- **WORK INSTRUCTION A**: According to the account of offender Higgason below, where was he taken after being removed from the chowhall?
- **WORK INSTRUCTION B**: List every person whose surname is given in the account of offender Higgason, including the title or label used with each name.
- **WORK INSTRUCTION C**: Check each statement against the account of offender Higgason, reply yes if it agrees or no if it does not, and quote the deciding words: (i) The offender did as he was told when ordered to cuff up. (ii) Mechanical restraints were put on both his arms and his legs. (iii) He left the chowhall on foot.

- **TEXT SEGMENT**:
At this point I ordered him to cuff up for threatening staff. The offender refused to comply and stated “And what if I don't?” Officer B. Meyers [sic.] approached and began to speak with him. He attempted to talk the offender into complying. After a moment offender Higgason stated “I'll spit in your face, ” to Ofc. Meyers [sic.]. I moved to place the offenders right arm in restraints. He pulled away from me, and Ofc. Meyers [sic.], Sergeant Collingsworth, and I placed the offender on the ground and applied mechanical restraints to his arms and legs. He refused to stand and walk so a wheelchair was brought in to remove him from the chowhall. He was taken to RHU.

ECF 13-1 at 1.

- **SUPPLIED INFORMATION**:
Si -6.193 -2.107 -5.511
Si -8.646 -6.232 -5.426
Si -3.6 -6.143 -5.287
Si -1.37 -2.062 -5.341
O -7.194 -5.919 -4.784
O -9.691 -1.877 -4.824
O -4.759 -1.85 -4.817
O -12.065 -5.907 -4.493
O -7.216 -2.632 -4.378
O -9.604 -6.848 -4.282
O -4.727 -6.742 -4.301
O -2.306 -2.447 -4.086
Si -6.191 -6.528 -3.662
Si -8.652 -2.37 -3.696
Si -3.82 -2.268 -3.571
Si -10.994 -6.605 -3.507
O -6.744 -7.955 -3.144
O -11.526 -8.047 -3.015
O -9.162 -3.74 -3.02
O -4.341 -3.632 -2.895
O -8.54 -1.243 -2.542
O -3.807 -1.092 -2.461
O -6.103 -5.504 -2.411
O -10.806 -5.619 -2.244
Si -7.594 -0.12 -1.883
Si -2.72 -0.023 -1.93
Si -9.945 -4.351 -1.748
Si -5.193 -4.358 -1.73
O -13.419 -7.442 -1.301
O -8.456 -7.341 -1.251
O -10.935 -3.256 -1.102
O -6.161 -3.301 -0.986
O -1.734 -0.707 -0.851
O -6.728 -0.748 -0.675
O -4.17 -4.986 -0.645
O -8.864 -4.833 -0.639
Si -13.419 -6.382 -0.082
Si -8.393 -6.267 -0.051
Si -1.221 -2.018 -0.079

A periodic cell (AgO108Si54, charge +2, atomic moments summing to 0.9 μB), relaxed in r2SCAN:
163
Lattice="7.3794 -4.2605 -10.8317 0 8.521 -10.8317 7.3794 4.2605 10.8317" pbc="T T T"
O 8.829 5.46 -17.531
O 5.75 3.696 -16.851
Si 6.243 2.275 -16.253
O 7.708 2.487 -15.622
O 7.772 5.893 -15.194
Si 6.373 6.093 -14.491
Si 8.696 2.009 -14.437
Si 11.175 6.266 -14.449
O 8.168 0.629 -13.788
O 5.806 4.786 -13.794
O 10.624 4.894 -13.807
O 8.744 3.138 -13.281
O 6.547 7.271 -13.29
O 11.207 7.397 -13.295
Si 7.209 0.031 -12.633
Si 4.798 4.232 -12.634
Si 9.695 4.27 -12.641
O 3.925 5.489 -12.097
O 6.262 1.173 -11.999
O 8.757 5.423 -11.997
O 3.276 7.936 -11.655
O 10.609 3.661 -11.458
O 13.045 7.929 -11.463
O 8.139 -0.57 -11.446
O 5.675 3.658 -11.417
O 8.277 7.9 -11.372
Si 3.779 6.54 -10.88
Si 6.219 2.262 -10.803
Si 11.13 2.288 -10.799
Si 8.734 6.465 -10.764
Si 13.595 6.555 -10.831
Si 8.638 -1.924 -10.748
O 7.688 2.495 -10.189
O 5.217 6.81 -10.211
O 10.183 6.711 -10.135
O 2.728 6.067 -9.774
O 7.661 5.989 -9.661
O 5.234 1.764 -9.624
O 10.141 1.779 -9.626
O 12.652 6.036 -9.624
O 7.685 -2.401 -9.547
Si 1.283 6.283 -9.067
Si 6.187 -2.223 -8.976
Si 3.758 1.996 -9.018
Si 8.671 2.011 -9
Si 11.195 6.236 -8.97
Si 6.201 6.257 -9.025
O 3.285 9.089 -8.462
O 10.653 4.848 -8.367
O 5.631 4.882 -8.403
O 8.153 9.109 -8.415
O 13.042 9.163 -8.366
O 8.117 0.637 -8.35
O 1.406 7.363 -7.877
O 6.278 7.365 -7.859
O 6.219 -1.128 -7.785
O 3.799 3.099 -7.832
O 8.719 3.135 -7.839
O 11.234 7.354 -7.799
Si 2.354 8.514 -7.27
Si 7.194 0.01 -7.185
Si 4.724 4.262 -7.213
Si 9.682 4.27 -7.213
Si 7.217 8.518 -7.232
Si 12.16 8.516 -7.183
O 11.222 1.154 -6.621
O 3.803 5.413 -6.569
O 8.753 5.428 -6.586
O 13.649 5.47 -6.637
O 6.275 9.678 -6.625
O 6.243 1.121 -6.499
O 11.24 9.655 -6.483
O 0.7 3.662 -6.123
O 10.622 3.662 -6.052
O 3.256 7.927 -6.067
O 8.154 7.928 -6.055
O 3.28 -0.594 -6.045
O 8.139 -0.614 -6.025
O 5.653 3.64 -6.027
Si 8.768 -1.998 -5.497
Si 1.218 2.29 -5.488
Si 11.162 2.271 -5.453
Si 3.766 -1.976 -5.379
Si 6.168 2.265 -5.377
Si 3.772 6.545 -5.412
Si 8.691 6.544 -5.419
O 2.683 2.632 -4.876
O 10.195 -1.752 -4.809
O 12.611 2.509 -4.792
O 5.243 6.775 -4.798
O 10.154 6.787 -4.783
O 7.589 2.46 -4.661
O 5.234 -1.719 -4.622
O 10.14 1.775 -4.304
O 12.616 6.031 -4.262
O 5.077 1.76 -4.222
O 2.788 6.049 -4.227
O 7.699 6.038 -4.245
O 5.261 10.28 -4.246
O 10.172 10.421 -4.147
Si 3.61 2.21 -3.672
Si 8.726 2.023 -3.601
Si 13.595 2.017 -3.612
Si 6.236 6.29 -3.621
Si 11.153 6.263 -3.626
Si 8.642 10.537 -3.619
O 13.09 0.627 -2.975
O 2.995 0.799 -2.975
O 5.692 4.91 -2.978
O 10.631 4.889 -2.97
O 8.171 9.156 -2.961
O 8.314 0.595 -2.94
Ag 4.756 -0.255 -2.723
O 3.734 3.24 -2.474
O 6.29 7.403 -2.451
O 11.219 7.393 -2.461
O 8.605 11.688 -2.46
O 8.776 3.124 -2.43
O 13.674 3.129 -2.442
Si 7.465 -0.021 -1.751
Si 12.137 0.024 -1.816
Si 2.079 0.051 -1.768
Si 4.758 4.316 -1.811
Si 9.7 4.29 -1.794
Si 7.223 8.54 -1.796
O 6.35 1.037 -1.21
O 11.213 1.189 -1.192
O 8.752 5.434 -1.171
O 6.295 9.695 -1.16

Relaxed structures: R-3m CuRhO2(10-14) on Fm-3m Mg2Si(110)

4 cells of CuRhO2(10-14) on 3 of Mg2Si(110), with [1-210] along [001]; the film is strained by +2.9% and +0.0% in the plane and −1.5% along its normal. The learned potential PET-MAD placed the film on the substrate, for up to three pairs of terminations. DFT then relaxed up to 6 Å on each side of the interface, with the rest of the substrate held and the rest of the film rigid, and the same atoms of each slab alone.

The interface (40 Cu, 60 Mg, 80 O, 40 Rh and 30 Si atoms), relaxed in r2SCAN+rVV10:
250
Lattice="0 6.3218 0 -13.4105 0 0 0 0 57.6" pbc="T T F"
Si -11.177 3.16 7.224
Si -6.707 3.16 7.224
Si -2.237 3.16 7.224
Mg -8.941 1.705 7.339
Mg -4.471 1.705 7.339
Mg -0.001 1.705 7.339
Mg -8.941 4.61 7.344
Mg -4.471 4.61 7.344
Mg -0.001 4.61 7.344
Si -8.939 0.001 9.44
Si -4.469 0.001 9.44
Si 0.001 0.001 9.44
Mg -11.174 1.607 9.462
Mg -6.704 1.607 9.462
Mg -2.234 1.607 9.462
Mg -11.174 4.716 9.463
Mg -6.704 4.716 9.463
Mg -2.233 4.716 9.463
Mg -8.94 1.58 11.714
Mg -4.47 1.58 11.714
Mg 0 1.58 11.714
Si -11.175 3.161 11.714
Si -6.705 3.161 11.714
Si -2.235 3.161 11.714
Mg -8.94 4.741 11.714
Mg -4.47 4.741 11.714
Mg 0 4.741 11.714
Si -8.94 0 13.949
Si -4.47 0 13.949
Si 0 0 13.949
Mg -11.175 1.58 13.949
Mg -6.705 1.58 13.949
Mg -2.235 1.58 13.949
Mg -11.175 4.741 13.949
Mg -6.705 4.741 13.949
Mg -2.235 4.741 13.949
Mg -8.94 1.58 16.184
Mg -4.47 1.58 16.184
Mg 0 1.58 16.184
Si -11.175 3.161 16.184
Si -6.705 3.161 16.184
Si -2.235 3.161 16.184
Mg -8.94 4.741 16.184
Mg -4.47 4.741 16.184
Mg 0 4.741 16.184
Si -8.94 0 18.419
Si -4.47 0 18.419
Si 0 0 18.419
Mg -11.175 1.58 18.419
Mg -6.705 1.58 18.419
Mg -2.235 1.58 18.419
Mg -11.175 4.741 18.419
Mg -6.705 4.741 18.419
Mg -2.235 4.741 18.419
Mg -8.94 1.58 20.655
Mg -4.47 1.58 20.655
Mg 0 1.58 20.655
Si -11.175 3.161 20.655
Si -6.705 3.161 20.655
Si -2.235 3.161 20.655
Mg -8.94 4.741 20.655
Mg -4.47 4.741 20.655
Mg 0 4.741 20.655
Si 0.001 0 22.791
Si -4.512 0.001 22.905
Mg -11.116 1.563 22.864
Mg -2.277 1.569 22.853
Mg -11.116 4.76 22.864
Mg -2.277 4.753 22.853
Si -8.889 0.001 22.984
Mg -6.714 1.597 22.956
Mg -6.714 4.726 22.956
Mg -0.038 1.618 24.922
Mg -0.038 4.705 24.924
Si -11.129 3.162 24.974
Si -2.274 3.161 25.039
Mg -4.49 1.581 25.157
Mg -4.49 4.743 25.157
Mg -8.831 1.579 25.343
Mg -8.83 4.746 25.344
Si -6.642 3.163 25.58
Si -0.128 0.002 26.954
Mg -11.36 4.678 27.148
Mg -11.364 1.654 27.15
Mg -2.194 1.692 27.378
Mg -2.201 4.644 27.371
Si -4.65 0.002 27.512
Si -8.891 0.003 27.797
O -10.59 0.006 28.211
O -3.092 0.008 28.297
Mg -6.599 1.587 28.264
O -10.889 3.166 28.305
O -3.061 3.168 28.339
Mg -6.6 4.739 28.265
Cu -0.098 1.236 28.838
Cu -0.1 5.086 28.835
Rh -3.988 1.605 29.392
Rh -3.987 4.731 29.392
Rh -11.07 1.591 29.669
Rh -11.071 4.743 29.668
Cu -8.734 1.536 29.92
Cu -8.734 4.797 29.92
O -6.902 1.631 30.233
O -6.902 4.704 30.234
O -4.616 0.007 30.546
O -4.625 3.169 30.493
O -0.503 1.622 30.555
O -0.503 4.71 30.555
O -11.402 0.005 30.884
O -11.422 3.167 30.859
Rh -6.404 0.006 31.444
Rh -6.392 3.167 31.464
Rh -13.254 0.005 31.627
Rh -13.25 3.166 31.638
Cu -3.173 3.169 31.646
Cu -3.189 0.006 31.705
Cu -9.793 3.167 31.726
Cu -9.82 0.006 31.79
O -8.165 0.006 32.542
O -8.152 3.167 32.532
O -1.618 0.006 32.616
O -1.621 3.167 32.611
O -6 1.57 32.742
O -6 4.764 32.742
O -12.757 1.575 32.871
O -12.757 4.757 32.871
Cu -4.45 1.561 33.727
Cu -4.45 4.777 33.727
Cu -11.195 1.57 33.813
Rh -7.793 1.585 33.783
Rh -1.149 1.585 33.824
Rh -7.793 4.75 33.783
Rh -1.149 4.749 33.824
Cu -11.195 4.766 33.813
O -9.636 1.59 34.763
O -2.93 1.59 34.763
O -9.636 4.751 34.763
O -2.93 4.751 34.763
O -7.438 0.005 35.051
O -0.733 0.005 35.051
O -7.438 3.166 35.051
O -0.733 3.166 35.051
Cu -12.591 0.005 36.017
Rh -9.241 0.008 36.02
Cu -5.886 0.005 36.017
Rh -2.536 0.008 36.02
Cu -12.591 3.165 36.017
Rh -9.241 3.169 36.02
Cu -5.886 3.165 36.017
Rh -2.536 3.169 36.02
O -11.043 0.01 36.988
O -4.337 0.01 36.988
O -11.043 3.171 36.988
O -4.337 3.171 36.988
O -8.845 1.586 37.276
O -2.14 1.586 37.276
O -8.845 4.747 37.276
O -2.14 4.747 37.276
Rh -10.648 1.588 38.245
Cu -7.293 1.585 38.242
Rh -3.943 1.588 38.245
Cu -0.588 1.585 38.242
Rh -10.648 4.749 38.245
Cu -7.293 4.746 38.242
Rh -3.943 4.749 38.245
Cu -0.588 4.746 38.242
O -12.449 1.59 39.213
O -5.744 1.59 39.213
O -12.449 4.751 39.213
O -5.744 4.751 39.213
O -10.252 0.005 39.501
O -3.547 0.005 39.501
O -10.252 3.166 39.501
O -3.547 3.166 39.501
Rh -12.055 0.008 40.47
Cu -8.7 0.005 40.467
Rh -5.349 0.008 40.47
Cu -1.995 0.005 40.467
Rh -12.055 3.169 40.47
Cu -8.7 3.165 40.467
Rh -5.349 3.169 40.47
Cu -1.995 3.165 40.467
O -7.151 0.01 41.438
O -0.446 0.01 41.438
O -7.151 3.171 41.438
O -0.446 3.171 41.438
O -11.659 1.586 41.726
O -4.954 1.586 41.726
O -11.659 4.747 41.726
O -4.954 4.747 41.726
Cu -10.107 1.585 42.692
Rh -6.756 1.588 42.695
Cu -3.402 1.585 42.692
Rh -0.051 1.588 42.695
Cu -10.107 4.746 42.692
Rh -6.756 4.749 42.695
Cu -3.402 4.746 42.692
Rh -0.051 4.749 42.695
O -8.558 1.59 43.663
O -1.853 1.59 43.663
O -8.558 4.751 43.663
O -1.853 4.751 43.663
O -13.066 0.005 43.951
O -6.361 0.005 43.951
O -13.066 3.166 43.951
O -6.361 3.166 43.951
Cu -11.514 0.005 44.916
Rh -8.163 0.008 44.92
Cu -4.809 0.005 44.916
Rh -1.458 0.008 44.92
Cu -11.514 3.165 44.916
Rh -8.163 3.169 44.92
Cu -4.809 3.165 44.916
Rh -1.458 3.169 44.92
O -9.965 0.007 45.886
O -3.26 0.007 45.886
O -9.965 3.168 45.886
O -3.26 3.168 45.886
O -7.753 1.589 46.149
O -1.048 1.589 46.149
O -7.753 4.75 46.149
O -1.048 4.75 46.149
Cu -12.855 1.588 47.058
Cu -6.15 1.588 47.058
Cu -12.855 4.749 47.058
Cu -6.15 4.749 47.058
Rh -9.539 1.587 47.169
Rh -2.834 1.587 47.169
Rh -9.539 4.748 47.169
Rh -2.834 4.748 47.169
O -11.31 1.585 48.042
O -4.605 1.585 48.042
O -11.31 4.746 48.042
O -4.605 4.746 48.042
O -9.054 0.005 48.326
O -2.349 0.005 48.326
O -9.054 3.166 48.326
O -2.349 3.166 48.326
Cu -7.298 0.005 48.751
Cu -0.593 0.005 48.751
Cu -7.298 3.166 48.751
Cu -0.593 3.166 48.751
Rh -11.698 0.004 49.34
Rh -4.992 0.004 49.34
Rh -11.698 3.165 49.34
Rh -4.992 3.165 49.34
O -11.837 1.585 50.396
O -5.131 1.585 50.396
O -11.837 4.746 50.396
O -5.131 4.746 50.396

The strained slab of R-3m CuRhO2(10-14) alone (40 Cu, 80 O and 40 Rh atoms), relaxed in r2SCAN+rVV10:
160
Lattice="0 6.3218 0 -13.4105 0 0 0 0 35.84" pbc="T T F"
O -10.874 0.005 6.904
O -4.169 0.005 6.904
O -10.874 3.166 6.904
O -4.168 3.166 6.904
Rh -11.03 1.586 7.93
Rh -4.325 1.586 7.93
Rh -11.03 4.747 7.93
Rh -4.325 4.747 7.93
Cu -8.704 1.587 8.525
Cu -1.999 1.587 8.525
Cu -8.704 4.747 8.525
Cu -1.999 4.747 8.525
O -6.93 1.587 8.939
O -0.224 1.587 8.938
O -6.93 4.747 8.939
O -0.224 4.747 8.939
O -11.38 0.005 9.24
O -4.675 0.005 9.24
O -11.38 3.166 9.241
O -4.675 3.166 9.241
Rh -13.163 0.006 10.111
Rh -6.458 0.006 10.111
Rh -13.163 3.167 10.111
Rh -6.458 3.167 10.111
Cu -9.837 0.006 10.229
Cu -3.132 0.006 10.229
Cu -9.837 3.167 10.229
Cu -3.132 3.167 10.229
O -8.239 0.007 11.14
O -1.534 0.007 11.14
O -8.239 3.168 11.14
O -1.533 3.168 11.14
O -12.73 1.587 11.386
O -6.024 1.587 11.386
O -12.73 4.747 11.386
O -6.024 4.747 11.386
Cu -11.18 1.589 12.351
Rh -7.822 1.588 12.364
Cu -4.475 1.589 12.351
Rh -1.116 1.588 12.364
Cu -11.18 4.75 12.351
Rh -7.822 4.749 12.364
Cu -4.475 4.75 12.351
Rh -1.116 4.749 12.364
O -9.633 1.591 13.327
O -2.927 1.591 13.327
O -9.633 4.752 13.327
O -2.927 4.752 13.327
O -7.435 0.007 13.615
O -0.73 0.007 13.615
O -7.435 3.167 13.615
O -0.73 3.167 13.615
Cu -12.588 0.006 14.58
Rh -9.238 0.009 14.584
Cu -5.883 0.006 14.58
Rh -2.533 0.009 14.584
Cu -12.588 3.167 14.58
Rh -9.238 3.17 14.584
Cu -5.883 3.167 14.58
Rh -2.533 3.17 14.584
O -11.039 0.011 15.552
O -4.334 0.011 15.552
O -11.039 3.172 15.552
O -4.334 3.172 15.552
O -8.842 1.587 15.84
O -2.137 1.587 15.84
O -8.842 4.748 15.84
O -2.137 4.748 15.84
Rh -10.645 1.589 16.808
Cu -7.29 1.586 16.805
Rh -3.939 1.589 16.808
Cu -0.585 1.586 16.805
Cu -7.29 4.747 16.805
Cu -0.585 4.747 16.805
Rh -10.645 4.75 16.808
Rh -3.939 4.75 16.808
O -12.446 1.591 17.777
O -5.741 1.591 17.777
O -12.446 4.752 17.777
O -5.741 4.752 17.777
O -10.249 0.007 18.065
O -3.544 0.007 18.065
O -10.249 3.167 18.065
O -3.544 3.167 18.065
Rh -12.052 0.009 19.034
Cu -8.697 0.006 19.03
Rh -5.346 0.009 19.034
Cu -1.992 0.006 19.03
Rh -12.052 3.17 19.034
Cu -8.697 3.167 19.03
Rh -5.346 3.17 19.034
Cu -1.992 3.167 19.03
O -7.148 0.011 20.002
O -0.443 0.011 20.002
O -7.148 3.172 20.002
O -0.443 3.172 20.002
O -11.656 1.587 20.29
O -4.951 1.587 20.29
O -11.656 4.748 20.29
O -4.951 4.748 20.29
Cu -10.104 1.586 21.255
Rh -6.753 1.589 21.259
Cu -3.399 1.586 21.255
Rh -0.048 1.589 21.259
Cu -10.104 4.747 21.255
Cu -3.399 4.747 21.255
Rh -6.753 4.75 21.259
Rh -0.048 4.75 21.259
O -8.555 1.591 22.227
O -1.85 1.591 22.227
O -8.555 4.752 22.227
O -1.85 4.752 22.227
O -13.063 0.007 22.515
O -6.358 0.007 22.515
O -13.063 3.167 22.515
O -6.358 3.167 22.515
Cu -11.511 0.006 23.48
Rh -8.16 0.009 23.483
Cu -4.806 0.006 23.48
Rh -1.455 0.009 23.483
Cu -11.511 3.167 23.48
Rh -8.16 3.17 23.483
Cu -4.806 3.167 23.48
Rh -1.455 3.17 23.483
O -9.962 0.008 24.449
O -3.257 0.008 24.449
O -9.962 3.169 24.449
O -3.257 3.169 24.449
O -7.75 1.59 24.712
O -1.045 1.59 24.712
O -7.75 4.751 24.712
O -1.045 4.751 24.712
Cu -12.852 1.589 25.622
Cu -6.147 1.589 25.622
Cu -12.852 4.75 25.622
Cu -6.147 4.75 25.622
Rh -9.536 1.588 25.733
Rh -2.831 1.588 25.733
Rh -9.536 4.749 25.733
Rh -2.831 4.749 25.733
O -11.307 1.586 26.605
O -4.602 1.586 26.605
O -11.307 4.747 26.605
O -4.602 4.747 26.605
O -9.051 0.007 26.89
O -2.346 0.007 26.89
O -9.051 3.167 26.89
O -2.346 3.167 26.89
Cu -7.295 0.006 27.314
Cu -0.59 0.006 27.314
Cu -7.295 3.167 27.314
Cu -0.59 3.167 27.314
Rh -11.694 0.005 27.904
Rh -4.989 0.005 27.904
Rh -11.694 3.166 27.904
Rh -4.989 3.166 27.904
O -11.834 1.586 28.959
O -5.128 1.586 28.959
O -11.834 4.747 28.959
O -5.128 4.747 28.959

- **TASK OUTPUT A**: He was taken to RHU.

- **TASK OUTPUT B**: Officer B. Meyers (also "Ofc. Meyers"), offender Higgason, Sergeant Collingsworth

- **TASK OUTPUT C**:
(i) No: "The offender refused to comply"
(ii) Yes: "applied mechanical restraints to his arms and legs"
(iii) No: "He refused to stand and walk so a wheelchair was brought in to remove him from the chowhall."